Khim, B.-K., Yoon, H.I., Kang, C.Y. and Bahk, J.J.  2002; Quaternary Research 58: 234-245


Core A9-EB2 from the eastern Bransfield Basin, Antarctic Peninsula, consists of pelagic (diatom ooze-clay couplets and bioturbated diatom ooze) and hemipelagic (bioturbated mud) sediments interbedded with turbidites (homogeneous mud and silt–clay couplets). The cyclic and laminated nature of these pelagic sediments represents alternation between the deposition of diatom-rich biogenic sediments and of terrigenous sediments. Sediment properties and geochemical data explain the contrasting lamination, with light layers being finer-grained and relatively rich in total organic carbon and biogenic silica content.

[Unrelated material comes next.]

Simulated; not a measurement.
{"series": "Ions by the loss of Me from MMe3(OMe2), in the gas", "what_changes": "the central atom, M", "about": "These values are gathered from the members' own records, and the series may have further members that aren't given here. A pair of members is compared in the methods that have both. The methods disagree on it if two put it in opposite orders, each by more than any stated margin, and it's otherwise too close to tell if one is within that margin. Signs are counted likewise. A percentage is null where the mean size is within the margin. Agreement between methods doesn't show that they're right.", "quantities": [{"quantity": "the threshold at 0 K of dissociative attachment, with the electron on what is lost, in eV", "methods_and_checks": ["A threshold is the least energy that an electron has to bring for the parts at rest, with no barrier or resonance calculated, and a negative one means that the step gives out energy. Single points in PySCF, in a triple-zeta basis with diffuse functions (quadruple zeta for CCSD(T)), on ωB97X-D3(BJ) structures, with a shared spin–orbit shift and, unless the value is vertical, zero-point energy. A member may never have been made. Thresholds of attachment aren't checked against measurements."], "members": [{"member": "e⁻ + AlMe3(OMe2) → AlMe2(OMe2) + CH3⁻", "ωB97M-V": 3.77, "PBE0-D3(BJ)": 3.6, "r²SCAN-D4": 3.52, "B2GP-PLYP-D3(BJ)": 3.67, "CCSD(T)": 3.63}, {"member": "e⁻ + GaMe3(OMe2) → GaMe2(OMe2) + CH3⁻", "ωB97M-V": 3.3, "PBE0-D3(BJ)": 3.29, "r²SCAN-D4": 3.19, "B2GP-PLYP-D3(BJ)": 3.34}, {"member": "e⁻ + InMe3(OMe2) → InMe2(OMe2) + CH3⁻", "ωB97M-V": 2.8, "PBE0-D3(BJ)": 2.78, "r²SCAN-D4": 2.65, "B2GP-PLYP-D3(BJ)": 2.81}], "agreement": {"margin": 0.05, "all methods": {"on_each_member's_sign": {"agree": 3, "disagree": 0}, "on_each_pair's_order": {"agree": 3, "disagree": 0}}, "PBE0-D3(BJ) against ωB97M-V": {"on_each_member's_sign": {"agree": 3, "disagree": 0}, "on_each_pair's_order": {"agree": 3, "disagree": 0}, "mean_difference": -0.0667, "mean_absolute_difference_as_percent_of_the_mean_size": 2.0, "mean_absolute_difference_in_changes_between_members_as_percent_of_their_mean_size": 16.5}, "r²SCAN-D4 against ωB97M-V": {"on_each_member's_sign": {"agree": 3, "disagree": 0}, "on_each_pair's_order": {"agree": 3, "disagree": 0}, "mean_difference": -0.17, "mean_absolute_difference_as_percent_of_the_mean_size": 5.2, "mean_absolute_difference_in_changes_between_members_as_percent_of_their_mean_size": 14.4}, "B2GP-PLYP-D3(BJ) against ωB97M-V": {"on_each_member's_sign": {"agree": 3, "disagree": 0}, "on_each_pair's_order": {"agree": 3, "disagree": 0}, "mean_difference": -0.0167, "mean_absolute_difference_as_percent_of_the_mean_size": 1.5, "mean_absolute_difference_in_changes_between_members_as_percent_of_their_mean_size": 14.4}}}, {"quantity": "the threshold at 0 K of dissociative ionisation, in eV", "methods_and_checks": ["A threshold is the least energy that an electron has to bring for the parts at rest, with no barrier or resonance calculated, and a negative one means that the step gives out energy. Single points in PySCF, in a triple-zeta basis with diffuse functions (quadruple zeta for CCSD(T)), on ωB97X-D3(BJ) structures, with a shared spin–orbit shift and, unless the value is vertical, zero-point energy. A member may never have been made. The check that follows covers only the members that are marked as within it. On 16 measured thresholds of dissociative ionisation (of halomethanes, three hydrides and three carbonyls), ωB97M-V is off by a mean of 0.25 eV (2.1%), which passes the limit of 3% that was set beforehand, as do its trends."], "members": [{"member": "e⁻ + AlMe3(OMe2) → AlMe2(OMe2)⁺ + CH3 + 2 e⁻", "ωB97M-V": 8.33, "PBE0-D3(BJ)": 8.26, "r²SCAN-D4": 8.18, "B2GP-PLYP-D3(BJ)": 8.22, "CCSD(T)": 8.36}, {"member": "e⁻ + GaMe3(OMe2) → GaMe2(OMe2)⁺ + CH3 + 2 e⁻", "ωB97M-V": 8.18, "PBE0-D3(BJ)": 8.09, "r²SCAN-D4": 8.02, "B2GP-PLYP-D3(BJ)": 8.09}, {"member": "e⁻ + InMe3(OMe2) → InMe2(OMe2)⁺ + CH3 + 2 e⁻", "ωB97M-V": 7.86, "PBE0-D3(BJ)": 7.72, "r²SCAN-D4": 7.63, "B2GP-PLYP-D3(BJ)": 7.72}], "agreement": {"margin": 0.05, "all methods": {"on_each_member's_sign": {"agree": 3, "disagree": 0}, "on_each_pair's_order": {"agree": 3, "disagree": 0}}, "PBE0-D3(BJ) against ωB97M-V": {"on_each_member's_sign": {"agree": 3, "disagree": 0}, "on_each_pair's_order": {"agree": 3, "disagree": 0}, "mean_difference": -0.1, "mean_absolute_difference_as_percent_of_the_mean_size": 1.2, "mean_absolute_difference_in_changes_between_members_as_percent_of_their_mean_size": 14.9}, "r²SCAN-D4 against ωB97M-V": {"on_each_member's_sign": {"agree": 3, "disagree": 0}, "on_each_pair's_order": {"agree": 3, "disagree": 0}, "mean_difference": -0.18, "mean_absolute_difference_as_percent_of_the_mean_size": 2.2, "mean_absolute_difference_in_changes_between_members_as_percent_of_their_mean_size": 17.0}, "B2GP-PLYP-D3(BJ) against ωB97M-V": {"on_each_member's_sign": {"agree": 3, "disagree": 0}, "on_each_pair's_order": {"agree": 3, "disagree": 0}, "mean_difference": -0.113, "mean_absolute_difference_as_percent_of_the_mean_size": 1.4, "mean_absolute_difference_in_changes_between_members_as_percent_of_their_mean_size": 10.6}}}, {"quantity": "the threshold at 0 K of dissociative attachment, with the electron on what remains, in eV", "methods_and_checks": ["A threshold is the least energy that an electron has to bring for the parts at rest, with no barrier or resonance calculated, and a negative one means that the step gives out energy. Single points in PySCF, in a triple-zeta basis with diffuse functions (quadruple zeta for CCSD(T)), on ωB97X-D3(BJ) structures, with a shared spin–orbit shift and, unless the value is vertical, zero-point energy. A member may never have been made. Thresholds of attachment aren't checked against measurements."], "members": [{"member": "e⁻ + AlMe3(OMe2) → AlMe2(OMe2)⁻ (as loosely held pieces) + CH3", "note": "AlMe2(OMe2)⁻ has 1 stretched or broken Al–O bond (4.46 Å). Without the long bond, its pieces are C2H6Al (Hirshfeld charge -0.96) and C2H6O (Hirshfeld charge -0.04). So this value isn't comparable with an intact ion's.", "ωB97M-V": 3.37, "PBE0-D3(BJ)": 3.21, "r²SCAN-D4": 3.19, "B2GP-PLYP-D3(BJ)": 3.35, "CCSD(T)": 3.27}, {"member": "e⁻ + GaMe3(OMe2) → GaMe2(OMe2)⁻ (as loosely held pieces) + CH3", "note": "GaMe2(OMe2)⁻ has 1 stretched or broken Ga–O bond (4.34 Å). Without the long bond, its pieces are C2H6Ga (Hirshfeld charge -0.96) and C2H6O (Hirshfeld charge -0.04). So this value isn't comparable with an intact ion's.", "ωB97M-V": 2.58, "PBE0-D3(BJ)": 2.5, "r²SCAN-D4": 2.41, "B2GP-PLYP-D3(BJ)": 2.62}, {"member": "e⁻ + InMe3(OMe2) → InMe2(OMe2)⁻ (as loosely held pieces) + CH3", "note": "InMe2(OMe2)⁻ has 1 stretched or broken In–O bond (4.41 Å). Without the long bond, its pieces are C2H6In (Hirshfeld charge -0.97) and C2H6O (Hirshfeld charge -0.03). So this value isn't comparable with an intact ion's.", "ωB97M-V": 1.84, "PBE0-D3(BJ)": 1.71, "r²SCAN-D4": 1.57, "B2GP-PLYP-D3(BJ)": 1.76}], "agreement": {"margin": 0.05, "all methods": {"on_each_member's_sign": {"agree": 3, "disagree": 0}, "on_each_pair's_order": {"agree": 3, "disagree": 0}}, "PBE0-D3(BJ) against ωB97M-V": {"on_each_member's_sign": {"agree": 3, "disagree": 0}, "on_each_pair's_order": {"agree": 3, "disagree": 0}, "mean_difference": -0.123, "mean_absolute_difference_as_percent_of_the_mean_size": 4.7, "mean_absolute_difference_in_changes_between_members_as_percent_of_their_mean_size": 5.2}, "r²SCAN-D4 against ωB97M-V": {"on_each_member's_sign": {"agree": 3, "disagree": 0}, "on_each_pair's_order": {"agree": 3, "disagree": 0}, "mean_difference": -0.207, "mean_absolute_difference_as_percent_of_the_mean_size": 8.0, "mean_absolute_difference_in_changes_between_members_as_percent_of_their_mean_size": 6.5}, "B2GP-PLYP-D3(BJ) against ωB97M-V": {"on_each_member's_sign": {"agree": 3, "disagree": 0}, "on_each_pair's_order": {"agree": 3, "disagree": 0}, "mean_difference": -0.02, "mean_absolute_difference_as_percent_of_the_mean_size": 1.8, "mean_absolute_difference_in_changes_between_members_as_percent_of_their_mean_size": 7.8}}}]}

Also, the high-resolution magnetic susceptibility (MS) variations highlight distinct features: high MS values coincide with clastic-rich sections and low MS values correspond to biogenic sections. The chronology developed for core A9-EB2 accounts for anomalous ages associated with turbidites and shows a linear sedimentation rate of approximately 87 cm/103 yr, which is supported by an accumulation rate of 80 cm/103 yr calculated from 210Pb activity. The late Holocene records clearly identify Neoglacial events of the Little Ice Age (LIA) and Medieval Warm Period (MWP). Other unexplained climatic events comparable in duration and amplitude to the LIA and MWP events also appear in the MS record, suggesting intrinsically unstable climatic conditions during the late Holocene in the Bransfield Basin of Antarctic Peninsula.